Dispatch-Embedded Long-Term Tail Risk Assessment and Mitigation via CVaR for Renewable Power Systems
This addresses long-term risk assessment and mitigation for renewable power systems, which is incremental as it builds on existing models by explicitly including dispatch strategies.
The paper tackles the underestimation of long-term power supply risks in renewable energy systems by proposing a framework that embeds dispatch strategies, using CVaR to quantify tail risks and refining dispatch for mitigation, with case studies on a modified IEEE-39 bus system showing efficacy.
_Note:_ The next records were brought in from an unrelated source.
First-principles data

barium neodymium iron sulfide (BaNd2FeS5) [I4/mcm, No. 140] by DFT (r2SCAN) -> electron density-of-states effective mass 6.4 m_e, CB effective density of states at room temperature 4.1e+20 cm⁻³, energy separation to the next conduction band of the same spin 0.02 eV, effective hole mass 3.7 m_e, density of states effective mass of holes 3.9 m_e, effective density of states at the valence band edge at room temperature 1.9e+20 cm⁻³
C14H12BBrN2O2 [C2/m, No. 12] by r2SCAN+rVV10 -> electron density-of-states effective mass 14 m_e, CB effective density of states at room temperature 1.3e+21 cm⁻³, energy offset of the second conduction band from the first 0.49 eV, effective hole mass 5.0 m_e, density of states effective mass of holes 8.3 m_e, effective density of states at the valence band edge at room temperature 6e+20 cm⁻³
ordered OsAs0.5P1.5 [Pm, No. 6] by DFT (r2SCAN) -> electron density-of-states effective mass 1.4 m_e, CB effective density of states at room temperature 4.2e+19 cm⁻³, energy offset of the second conduction band from the first 0.34 eV, effective hole mass 1.1 m_e, density of states effective mass of holes 2.2 m_e, effective density of states at the valence band edge at room temperature 8.1e+19 cm⁻³
Rb2MoIBr5 [I4mm, No. 107] by r2SCAN+U+rVV10 -> electron density-of-states effective mass 2.2 m_e, CB effective density of states at room temperature 8e+19 cm⁻³, energy separation to the next conduction band of the same spin 1.30 eV, effective hole mass 1.4 m_e, density of states effective mass of holes 2.8 m_e, effective density of states at the valence band edge at room temperature 1.2e+20 cm⁻³
calcium rhodium ruthenium oxide (CaRhRuO6) [P-31c, No. 163] by DFT (r2SCAN) -> electron density-of-states effective mass 3.9 m_e, CB effective density of states at room temperature 2e+20 cm⁻³, energy separation to the next conduction band of the same spin 0.00 eV, effective hole mass 8.3 m_e, density of states effective mass of holes 16 m_e, effective density of states at the valence band edge at room temperature 1.6e+21 cm⁻³
RaF2 [Fm-3m] by DFT (r2SCAN) -> electron density-of-states effective mass 0.43 m_e, CB effective density of states at room temperature 7.1e+18 cm⁻³, energy offset of the second conduction band from the first 3.73 eV, effective hole mass 4.9 m_e, density of states effective mass of holes 25 m_e, effective density of states at the valence band edge at room temperature 3.1e+21 cm⁻³
Ba3MgGe2O8 [P-3, No. 147] by DFT (r2SCAN) -> electron density-of-states effective mass 0.41 m_e, CB effective density of states at room temperature 6.5e+18 cm⁻³, energy offset of the second conduction band from the first 0.91 eV, effective hole mass 6.1 m_e, density of states effective mass of holes 6.8 m_e, effective density of states at the valence band edge at room temperature 4.5e+20 cm⁻³
radium cerium arsenide (RaCeAs2) [R-3m, No. 166] by r2SCAN+rVV10 -> electron density-of-states effective mass 20 m_e, CB effective density of states at room temperature 2.2e+21 cm⁻³, energy offset of the second conduction band from the first 0.05 eV, effective hole mass 1.1 m_e, density of states effective mass of holes 4.4 m_e, effective density of states at the valence band edge at room temperature 2.3e+20 cm⁻³
strontium lanthanum silver sulfide (SrLaAgS3) [Cmcm, No. 63] by r2SCAN+rVV10 -> electron density-of-states effective mass 1.1 m_e, CB effective density of states at room temperature 2.7e+19 cm⁻³, energy offset of the second conduction band from the first 0.19 eV, effective hole mass 1.5 m_e, density of states effective mass of holes 1.9 m_e, effective density of states at the valence band edge at room temperature 6.7e+19 cm⁻³
RbCdAsCl6 [P312, No. 149] by r2SCAN+rVV10 -> electron density-of-states effective mass 2.6 m_e, CB effective density of states at room temperature 1.1e+20 cm⁻³, energy offset of the second conduction band from the first 0.27 eV, effective hole mass 21 m_e, density of states effective mass of holes 20 m_e, effective density of states at the valence band edge at room temperature 2.3e+21 cm⁻³
C9H15NO8 [P21, No. 4] by r2SCAN+rVV10 -> electron density-of-states effective mass 4.6 m_e, CB effective density of states at room temperature 2.5e+20 cm⁻³, energy offset of the second conduction band from the first 0.00 eV, effective hole mass 6.1 m_e, density of states effective mass of holes 10 m_e, effective density of states at the valence band edge at room temperature 8.5e+20 cm⁻³
cesium calcium cobalt chloride (CsCaCo2Cl8) [P-1, No. 2] by r2SCAN+U+rVV10 -> electron density-of-states effective mass 14 m_e, CB effective density of states at room temperature 1.3e+21 cm⁻³, energy separation to the next conduction band of the same spin 2.56 eV, effective hole mass 8.4 m_e, density of states effective mass of holes 8.7 m_e, effective density of states at the valence band edge at room temperature 6.4e+20 cm⁻³
Ag2CO3 [C2/c, No. 15] by r2SCAN+rVV10 -> electron density-of-states effective mass 0.72 m_e, CB effective density of states at room temperature 1.5e+19 cm⁻³, energy offset of the second conduction band from the first 2.21 eV, effective hole mass 1.3 m_e, density of states effective mass of holes 4.4 m_e, effective density of states at the valence band edge at room temperature 2.3e+20 cm⁻³
Ag5Cl2F3 [C2/m, No. 12] by DFT (r2SCAN) -> electron density-of-states effective mass 0.35 m_e, CB effective density of states at room temperature 5.1e+18 cm⁻³, energy offset of the second conduction band from the first 3.34 eV, effective hole mass 2.0 m_e, density of states effective mass of holes 2.8 m_e, effective density of states at the valence band edge at room temperature 1.2e+20 cm⁻³
ScTaRh2Bi2 [Pmn21] by DFT (r2SCAN) -> electron density-of-states effective mass 2.0 m_e, CB effective density of states at room temperature 7e+19 cm⁻³, energy offset of the second conduction band from the first 0.00 eV, effective hole mass 0.58 m_e, density of states effective mass of holes 1.1 m_e, effective density of states at the valence band edge at room temperature 2.7e+19 cm⁻³
Na2Cd2PoO6 [C2/m, No. 12] by DFT (r2SCAN) -> electron density-of-states effective mass 0.43 m_e, CB effective density of states at room temperature 7e+18 cm⁻³, energy offset of the second conduction band from the first 3.35 eV, effective hole mass 6.7 m_e, density of states effective mass of holes 8.7 m_e, effective density of states at the valence band edge at room temperature 6.4e+20 cm⁻³
C11H11ClN2O [P21, No. 4] by r2SCAN+rVV10 -> electron density-of-states effective mass 12 m_e, CB effective density of states at room temperature 1e+21 cm⁻³, energy offset of the second conduction band from the first 0.00 eV, effective hole mass 10 m_e, density of states effective mass of holes 8.5 m_e, effective density of states at the valence band edge at room temperature 6.3e+20 cm⁻³
BaLa2In2S7 [Pbam] by DFT (r2SCAN) -> electron density-of-states effective mass 0.27 m_e, CB effective density of states at room temperature 3.6e+18 cm⁻³, energy offset of the second conduction band from the first 0.21 eV, effective hole mass 0.79 m_e, density of states effective mass of holes 0.95 m_e, effective density of states at the valence band edge at room temperature 2.3e+19 cm⁻³
Zn2P2S6 [R-3, No. 148] by r2SCAN+rVV10 -> electron density-of-states effective mass 0.42 m_e, CB effective density of states at room temperature 6.8e+18 cm⁻³, energy offset of the second conduction band from the first 1.07 eV, effective hole mass 0.81 m_e, density of states effective mass of holes 3.7 m_e, effective density of states at the valence band edge at room temperature 1.8e+20 cm⁻³
ZnNiF4 [Cmmm] by r2SCAN+U -> electron density-of-states effective mass 0.48 m_e, CB effective density of states at room temperature 8.3e+18 cm⁻³, energy separation to the next conduction band of the same spin 0.50 eV, effective hole mass 2.1 m_e, density of states effective mass of holes 2.1 m_e, effective density of states at the valence band edge at room temperature 7.4e+19 cm⁻³
LuHPo [P-6m2, No. 187] by DFT (r2SCAN) -> electron density-of-states effective mass 1.1 m_e, CB effective density of states at room temperature 2.7e+19 cm⁻³, energy offset of the second conduction band from the first 1.40 eV, effective hole mass 0.24 m_e, density of states effective mass of holes 0.27 m_e, effective density of states at the valence band edge at room temperature 3.6e+18 cm⁻³
Cs2NbI4Cl2 [I4/mmm] by r2SCAN+rVV10 -> electron density-of-states effective mass 3.1 m_e, CB effective density of states at room temperature 1.3e+20 cm⁻³, energy separation to the next conduction band of the same spin 0.04 eV, effective hole mass 6.2 m_e, density of states effective mass of holes 4.8 m_e, effective density of states at the valence band edge at room temperature 2.6e+20 cm⁻³
brannerite-type ZnV2O6 by DFT (r2SCAN) -> electron density-of-states effective mass 11 m_e, CB effective density of states at room temperature 8.8e+20 cm⁻³, energy offset of the second conduction band from the first 0.02 eV, effective hole mass 1.5 m_e, density of states effective mass of holes 2.8 m_e, effective density of states at the valence band edge at room temperature 1.2e+20 cm⁻³
Tl2Pd2O7 [Fd-3m] by DFT (r2SCAN) -> electron density-of-states effective mass 0.51 m_e, CB effective density of states at room temperature 9.2e+18 cm⁻³, energy offset of the second conduction band from the first 0.18 eV, effective hole mass 1.7 m_e, density of states effective mass of holes 4.1 m_e, effective density of states at the valence band edge at room temperature 2.1e+20 cm⁻³
cesium praseodymium actinium oxide (Cs3PrAc2O6) [C2/m, No. 12] by DFT (r2SCAN) -> electron density-of-states effective mass 1.2 m_e, CB effective density of states at room temperature 3.2e+19 cm⁻³, energy offset of the second conduction band from the first 0.80 eV, effective hole mass 1.7 m_e, density of states effective mass of holes 5.1 m_e, effective density of states at the valence band edge at room temperature 2.9e+20 cm⁻³
sodium chromium titanium oxide (NaCrTiO4) [Imma, No. 74] by r2SCAN+U -> electron density-of-states effective mass 2.6 m_e, CB effective density of states at room temperature 1.1e+20 cm⁻³, energy separation to the next conduction band of the same spin 0.00 eV, effective hole mass 10 m_e, density of states effective mass of holes 10 m_e, effective density of states at the valence band edge at room temperature 7.9e+20 cm⁻³
sodium uranium tantalum nitride (Na3U2TaN6) [C2/m, No. 12] by DFT (r2SCAN) -> electron density-of-states effective mass 2.2 m_e, CB effective density of states at room temperature 8.1e+19 cm⁻³, energy separation to the next conduction band of the same spin 0.39 eV, effective hole mass 22 m_e, density of states effective mass of holes 25 m_e, effective density of states at the valence band edge at room temperature 3.1e+21 cm⁻³
lithium magnesium bromide (Li2MgBr4) [Cmmm, No. 65] by DFT (r2SCAN) -> electron density-of-states effective mass 0.33 m_e, CB effective density of states at room temperature 4.8e+18 cm⁻³, energy offset of the second conduction band from the first 1.11 eV, effective hole mass 1.9 m_e, density of states effective mass of holes 6.0 m_e, effective density of states at the valence band edge at room temperature 3.7e+20 cm⁻³
CaY2Te2Se2 [P2/m, No. 10] by r2SCAN+rVV10 -> electron density-of-states effective mass 0.76 m_e, CB effective density of states at room temperature 1.7e+19 cm⁻³, energy offset of the second conduction band from the first 0.39 eV, effective hole mass 0.65 m_e, density of states effective mass of holes 1.3 m_e, effective density of states at the valence band edge at room temperature 3.9e+19 cm⁻³
CsHoW2O8 [P-3m1] by DFT (r2SCAN) -> electron density-of-states effective mass 2.4 m_e, CB effective density of states at room temperature 9.4e+19 cm⁻³, energy offset of the second conduction band from the first 0.00 eV, effective hole mass 4.4 m_e, density of states effective mass of holes 11 m_e, effective density of states at the valence band edge at room temperature 9.3e+20 cm⁻³
Tl2HfBr2Cl4 [C2/m, No. 12] by r2SCAN+rVV10 -> electron density-of-states effective mass 3.7 m_e, CB effective density of states at room temperature 1.8e+20 cm⁻³, energy offset of the second conduction band from the first 0.00 eV, effective hole mass 1.6 m_e, density of states effective mass of holes 3.5 m_e, effective density of states at the valence band edge at room temperature 1.7e+20 cm⁻³
radium magnesium osmium hydride (RaMg2OsH8) [P42/mmc, No. 131] by DFT (r2SCAN) -> electron density-of-states effective mass 0.73 m_e, CB effective density of states at room temperature 1.6e+19 cm⁻³, energy offset of the second conduction band from the first 0.32 eV, effective hole mass 3.3 m_e, density of states effective mass of holes 6.4 m_e, effective density of states at the valence band edge at room temperature 4.1e+20 cm⁻³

Renewable energy (RE) generation exhibits pronounced seasonality and variability, and neglecting these features can lead to significant underestimation of long-term power system risks in power supply. While long-term dispatch strategies are essential for evaluating and mitigating tail risks, they are often excluded from existing models due to their complexity. This paper proposes a long-term tail risk assessment and mitigation framework for renewable power systems, explicitly embedding dispatch strategies. A representative scenario generation method is designed, combining multi-timescale Copula modeling to capture RE's long-range variability and correlation. Building on these scenarios, an evolution-based risk assessment model is established, where Conditional Value-at-Risk (CVaR) is employed as a robust metric to quantify tail risks. Finally, a controlled evolution-based risk mitigation scheme is introduced to refine long-term dispatch strategies for mitigating tail risks. Case studies on a modified IEEE-39 bus system incorporating real-world data substantiate the efficacy of the proposed method.